At the Western and Southern Open in 2015, Roger Federer was awarded $731,000 for claiming the title, while Serena Williams was awarded $495,000 for capturing the women’s title (“Roger Federer”). It is unfair that at tournaments, such as the Western and Southern Open, where men and women play at the same location with the same sponsor, men are compensated significantly more. The deep disparity in prize money is partly responsible for the wide salary gap between male and female tennis players. According to data from Flake et al., the median earnings of men over their tennis career was remarkably higher than that of women (366). The gap in professional tennis is similar to the wage discrepancy in American workplaces, with female tennis players earning approximately 20 percent less than their male peers.

For tennis players in the top 100, the median pay gap between a woman and a man of the same rank is $120,624. In addition, research by the International Tennis Federation showed that 336 men were paid enough to cover average costs for playing professional tennis, but only 253 women could do the same (“Roger Federer”). This means that many women, between the ranks of 254 and 336, are in a difficult financial situation only because they are women. If those women were men, they would be able to cover their professional tennis expenses. Without a doubt, a considerable salary discrepancy in professional tennis exists. This raises the question, should professional female tennis players earn less than their male counterparts? The topic was reignited last year after controversial comments made by Raymond Moore, the former tournament director of the Indian Wells tournament.

He asserted that female players should “ride on the coattails of the men,” and continued to say that if he were a woman, he would “go down every night on his knees and thank God that Roger Federer and Rafa Nadal were born, because they have carried this sport” (Bieler and Boren). Moore’s remark was offensive, but he makes the point that male players are more entertaining to watch, thus men should be compensated more. However, the argument that men’s tennis is more attractive is inaccurate.
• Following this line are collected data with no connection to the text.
amorphous Si58La31Sr11 oxide; ML-r2SCAN (remark: a learned potential made the glass); energy of formation: -3.25 eV atom⁻¹
Mg0.47Al0.27Si0.26Ox glass; ML-r2SCAN (remark: a learned potential made the glass); energy of formation: -2.97 eV atom⁻¹
silicon tantalum oxynitride glass (Si0.57Ta0.43O1.666N0.366); ML-r2SCAN (remark: a learned potential made the glass); energy of formation: -2.52 eV atom⁻¹
amorphous Sb70Sc30 oxide; ML-r2SCAN (remark: a learned potential made the glass); energy of formation: -2.25 eV atom⁻¹
Si0.78Al0.19Ta0.03Ox glass; ML-r2SCAN (remark: a learned potential made the glass); energy of formation: -2.93 eV atom⁻¹
Si0.63Ta0.29Sc0.08Ox glass; ML-r2SCAN (remark: a learned potential made the glass); energy of formation: -2.98 eV atom⁻¹
S0.81Ge0.12Si0.07 glass; ML-r²SCAN+D3 (remark: a learned potential made the glass); energy of formation: -0.19 eV atom⁻¹
amorphous Al33Y32La18Si17 oxide; ML-r2SCAN (remark: a learned potential made the glass); energy of formation: -3.44 eV atom⁻¹
La0.5Si0.47Mg0.03Ox glass; ML-r2SCAN (remark: a learned potential made the glass); energy of formation: -3.38 eV atom⁻¹
amorphous Pb17Si16Se67; ML-r²SCAN+D3 (remark: a learned potential made the glass); energy of formation: -0.34 eV atom⁻¹
amorphous Al50Sr34Si16 oxide; ML-r2SCAN (remark: a learned potential made the glass); energy of formation: -3.18 eV atom⁻¹
Mg0.66Si0.24Ti0.1Ox glass; ML-r2SCAN (remark: a learned potential made the glass); energy of formation: -2.95 eV atom⁻¹
amorphous Ga21S48Se31; ML-r²SCAN+D3 (remark: a learned potential made the glass); energy of formation: -0.23 eV atom⁻¹
Ge0.34Se0.25Ga0.22Te0.19 glass; ML-r²SCAN+D3 (remark: a learned potential made the glass); energy of formation: -0.19 eV atom⁻¹
ScAlOx glass (Sc:Al = 78:22); ML-r2SCAN (remark: a learned potential made the glass); energy of formation: -3.43 eV atom⁻¹
silicon yttrium lanthanum oxynitride glass (Si0.61Y0.24La0.15O1.119N0.457); ML-r2SCAN (remark: a learned potential made the glass); energy of formation: -2.68 eV atom⁻¹
S0.72Sb0.15Ge0.13 glass; ML-r²SCAN+D3 (remark: a learned potential made the glass); energy of formation: -0.16 eV atom⁻¹
Se0.54Si0.21Sb0.2Ge0.05 glass; ML-r²SCAN+D3 (remark: a learned potential made the glass); energy of formation: -0.23 eV atom⁻¹
aluminum silicon oxynitride glass (Al0.65Si0.35O0.891N0.523); ML-r2SCAN (remark: a learned potential made the glass); energy of formation: -2.29 eV atom⁻¹
silicon aluminum titanium oxynitride glass (Si0.64Al0.27Ti0.09O1.266N0.4); ML-r2SCAN (remark: a learned potential made the glass); energy of formation: -2.46 eV atom⁻¹
S0.54Ge0.23Pt0.19Se0.04 glass; ML-r²SCAN+D3 (remark: a learned potential made the glass); energy of formation: -0.45 eV atom⁻¹
amorphous Si83Sr17 oxide; ML-r2SCAN (remark: a learned potential made the glass); energy of formation: -2.99 eV atom⁻¹
amorphous Si50Al34La16 oxide; ML-r2SCAN (remark: a learned potential made the glass); energy of formation: -3.13 eV atom⁻¹
S0.46Ge0.4Se0.14 glass; ML-r²SCAN+D3 (remark: a learned potential made the glass); energy of formation: -0.23 eV atom⁻¹
S0.75Ge0.18Ga0.07 glass; ML-r²SCAN+D3 (remark: a learned potential made the glass); energy of formation: -0.22 eV atom⁻¹
As0.48Se0.35Ge0.12S0.05 glass; ML-r²SCAN+D3 (remark: a learned potential made the glass); energy of formation: -0.02 eV atom⁻¹
amorphous As53Sb8Se36Ge3; ML-r²SCAN+D3 (remark: a learned potential made the glass); energy of formation: 0.02 eV atom⁻¹
silicon strontium yttrium oxynitride glass (Si0.52Sr0.3Y0.18O1.017N0.395); ML-r2SCAN (remark: a learned potential made the glass); energy of formation: -2.68 eV atom⁻¹
Sb0.47Ge0.28As0.16Se0.09 glass; ML-r²SCAN+D3 (remark: a learned potential made the glass); energy of formation: 0.01 eV atom⁻¹
Si0.9Mg0.1Ox glass; ML-r2SCAN (remark: a learned potential made the glass); energy of formation: -2.91 eV atom⁻¹
Si0.48Al0.29Ti0.23Ox glass; ML-r2SCAN (remark: a learned potential made the glass); energy of formation: -3.00 eV atom⁻¹
Se0.54Sb0.3Ti0.16 glass; ML-r²SCAN+D3 (remark: a learned potential made the glass); energy of formation: -0.41 eV atom⁻¹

Machine-learning estimates for real and hypothetical materials (not simulated directly).

According to ML-HSE06 + spin-orbit coupling, ZnO/Al0.1875Ga0.8125N on ZnO(10−10) (remark: this method failed a lab check) has a hole barrier from the first layer into the second of 0.11 eV.
According to ML-HSE06 + spin-orbit coupling, the AlAs/In₀.₁₈₇₅Al₀.₃₁₂₅Ga₀.₅As heterojunction on Al₀.₅₆₂₅Ga₀.₄₃₇₅P(001) (remark: this method failed a lab check) has a hole barrier from the first layer into the second of -0.50 eV.
According to ML-HSE06 + spin-orbit coupling, Zn0.25Cd0.75Se/InP on GaAs(001) (remark: this method failed a lab check) has a hole barrier from the first layer into the second of -0.32 eV.
At the ML-HSE06 + spin-orbit coupling level, the ZnSe/In₀.₈₇₅Ga₀.₁₂₅P heterojunction on Si(110) (remark: this method failed a lab check) shows a hole barrier from the first layer into the second of -0.63 eV.
According to ML-HSE06 + spin-orbit coupling, the InP/In₀.₇₅Al₀.₂₅As heterojunction on GaSb(110) (remark: this method failed a lab check) has a hole barrier from the first layer into the second of -0.22 eV.
At the ML-HSE06 + spin-orbit coupling level, the Al₀.₃₇₅Ga₀.₆₂₅As/GaAs₀.₉₃₇₅P₀.₀₆₂₅ heterojunction on GaAs(001) (remark: this method failed a lab check) shows a hole barrier from the first layer into the second of -0.20 eV.
According to ML-HSE06 + spin-orbit coupling, the Al₀.₃₁₂₅Ga₀.₆₈₇₅As/Al₀.₀₆₂₅Ga₀.₉₃₇₅As heterojunction on GaAs(001) (remark: this method failed a lab check) has a hole barrier from the first layer into the second of -0.14 eV.
At the ML-HSE06 + spin-orbit coupling level, the In₀.₄₃₇₅Ga₀.₅₆₂₅As/In₀.₁₂₅Al₀.₃₇₅Ga₀.₅As₀.₇₅Sb₀.₂₅ heterojunction on In₀.₂₅Al₀.₇₅P(001) (remark: this method failed a lab check) shows a hole barrier from the first layer into the second of -0.11 eV.
At the ML-HSE06 + spin-orbit coupling level, the In₀.₀₆₂₅Al₀.₁₂₅Ga₀.₈₁₂₅N/Al₀.₅₆₂₅Ga₀.₄₃₇₅N heterojunction on Al₀.₁₂₅Ga₀.₈₇₅N(0001) (remark: this method failed a lab check) shows a hole barrier from the first layer into the second of 0.37 eV.
At the ML-HSE06 + spin-orbit coupling level, the AlP₀.₃₇₅Sb₀.₆₂₅/AlP₀.₄₃₇₅Sb₀.₅₆₂₅ heterojunction on InP(110) (remark: this method failed a lab check) shows a hole barrier from the first layer into the second of 0.07 eV.
According to ML-HSE06 + spin-orbit coupling, Al0.6875Ga0.3125Sb/Al0.0625Ga0.9375Sb on GaSb(001) (remark: this method failed a lab check) has a hole barrier from the first layer into the second of -0.28 eV.
According to ML-HSE06 + spin-orbit coupling, GaSb/GaAs on GaAs(110) (remark: this method failed a lab check) has a hole barrier from the first layer into the second of 1.18 eV.
At the ML-HSE06 + spin-orbit coupling level, In0.625Ga0.375As/In0.25Al0.5625Ga0.1875As0.4375Sb0.5625 on InAs(001) (remark: this method failed a lab check) shows a hole barrier from the first layer into the second of -0.05 eV.
At the ML-HSE06 + spin-orbit coupling level, AlAs0.875P0.125/Al0.9375Ga0.0625P on InAs(110) (remark: this method failed a lab check) shows a hole barrier from the first layer into the second of 0.14 eV.
According to ML-HSE06 + spin-orbit coupling, the In₀.₈₁₂₅Ga₀.₁₈₇₅As/Hg₀.₅₆₂₅Zn₀.₄₃₇₅Se heterojunction on InP(001) (remark: this method failed a lab check) has a hole barrier from the first layer into the second of 0.46 eV.
According to ML-HSE06 + spin-orbit coupling, the InAs₀.₀₆₂₅P₀.₉₃₇₅/GaAs₀.₅₆₂₅P₀.₃₁₂₅Sb₀.₁₂₅ heterojunction on InP(001) (remark: this method failed a lab check) has a hole barrier from the first layer into the second of -0.60 eV.
At the ML-HSE06 + spin-orbit coupling level, the GaAs₀.₇₅P₀.₂₅/Al₀.₆₂₅Ga₀.₃₇₅As heterojunction on GaAs(110) (remark: this method failed a lab check) shows a hole barrier from the first layer into the second of 0.28 eV.
At the ML-HSE06 + spin-orbit coupling level, the Al₀.₁₈₇₅Ga₀.₈₁₂₅As/In₀.₃₁₂₅Al₀.₁₈₇₅Ga₀.₅As heterojunction on AlAs₀.₂₅P₀.₇₅(110) (remark: this method failed a lab check) shows a hole barrier from the first layer into the second of -0.16 eV.
At the ML-HSE06 + spin-orbit coupling level, In0.5Al0.5Sb/Hg0.625Zn0.375Te on InSb(001) (remark: this method failed a lab check) shows a hole barrier from the first layer into the second of 0.05 eV.
According to ML-HSE06 + spin-orbit coupling, the Al₀.₁₈₇₅Ga₀.₈₁₂₅N/In₀.₀₆₂₅Al₀.₈₁₂₅Ga₀.₁₂₅N heterojunction on GaN(0001) (remark: this method failed a lab check) has a hole barrier from the first layer into the second of 0.32 eV.
At the ML-HSE06 + spin-orbit coupling level, the GaP/In₀.₃₁₂₅Al₀.₆₈₇₅As heterojunction on GaP(001) (remark: this method failed a lab check) shows a hole barrier from the first layer into the second of -0.46 eV.
According to ML-HSE06 + spin-orbit coupling, the In₀.₂₅Ga₀.₇₅As₀.₁₈₇₅Sb₀.₈₁₂₅/InAs heterojunction on GaSb(001) (remark: this method failed a lab check) has a hole barrier from the first layer into the second of 0.53 eV.
At the ML-HSE06 + spin-orbit coupling level, the In₀.₂₅Al₀.₇₅As/In₀.₃₇₅Ga₀.₆₂₅As₀.₈₁₂₅Sb₀.₁₈₇₅ heterojunction on InSb(110) (remark: this method failed a lab check) shows a hole barrier from the first layer into the second of -0.36 eV.
According to ML-HSE06 + spin-orbit coupling, the Hg₀.₂₅Zn₀.₇₅Te/Al₀.₄₃₇₅Ga₀.₅₆₂₅Sb heterojunction on InAs(001) (remark: this method failed a lab check) has a hole barrier from the first layer into the second of -0.33 eV.
According to ML-HSE06 + spin-orbit coupling, GaSb/In0.4375Al0.4375Ga0.125As on InP(001) (remark: this method failed a lab check) has a hole barrier from the first layer into the second of 1.09 eV.
At the ML-HSE06 + spin-orbit coupling level, the In₀.₉₃₇₅Ga₀.₀₆₂₅As/GaAs₀.₇₅Sb₀.₂₅ heterojunction on InP(110) (remark: this method failed a lab check) shows a hole barrier from the first layer into the second of -0.12 eV.
According to ML-HSE06 + spin-orbit coupling, the Zn₀.₉₃₇₅Mg₀.₀₆₂₅S₀.₆₈₇₅Te₀.₃₁₂₅/Ge heterojunction on Si₀.₂₅Ge₀.₇₅(001) (remark: this method failed a lab check) has a hole barrier from the first layer into the second of -1.17 eV.
According to ML-HSE06 + spin-orbit coupling, the Hg₀.₄₃₇₅Mg₀.₅₆₂₅Se/AlAs₀.₂₅Sb₀.₇₅ heterojunction on InP(110) (remark: this method failed a lab check) has a hole barrier from the first layer into the second of -1.26 eV.
According to ML-HSE06 + spin-orbit coupling, Al0.8125Ga0.1875P/In0.4375Al0.5625As on InAs(001) (remark: this method failed a lab check) has a hole barrier from the first layer into the second of -0.11 eV.
At the ML-HSE06 + spin-orbit coupling level, the In₀.₆₂₅Al₀.₁₈₇₅Ga₀.₁₈₇₅P/Al₀.₆₈₇₅Ga₀.₃₁₂₅P heterojunction on InP(001) (remark: this method failed a lab check) shows a hole barrier from the first layer into the second of -0.02 eV.
At the ML-HSE06 + spin-orbit coupling level, the In₀.₁₈₇₅Ga₀.₈₁₂₅N/Mg₀.₀₆₂₅Cd₀.₀₆₂₅Zn₀.₈₇₅O heterojunction on AlN(0001) (remark: this method failed a lab check) shows a hole barrier from the first layer into the second of 0.15 eV.
According to ML-HSE06 + spin-orbit coupling, the In₀.₆₂₅Ga₀.₃₇₅As₀.₉₃₇₅P₀.₀₆₂₅/In₀.₂₅Al₀.₇₅P heterojunction on In₀.₂₅Al₀.₇₅P(110) (remark: this method failed a lab check) has a hole barrier from the first layer into the second of 1.22 eV.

According to a survey of over a thousand adults in 2009, the popularity of women’s tennis narrowly defeated that of men’s tennis (White). More evidence confirms similar results: television and Internet ratings of male and female tennis players are close to equal, and in some cases, women have the edge (Flake et al. 374). Women’s tennis is arguably more enjoyable to watch because the rallies are longer, creating suspense and drama, which is appealing to viewers. As women battle for a long point, hitting the tennis ball from corner to corner, scrambling side to side along the baseline, slowly building up the tension, spectators turn their head back and forth, until one player finally triumphs. On the other hand, men are constantly serving aces, smashing forehands, and relying on their power, so the points are short and less thrilling.

Boom! Ace! Done. Repeat. The notion that “men’s tennis is more captivating” is a myth, so it does not justify men deserving greater compensation.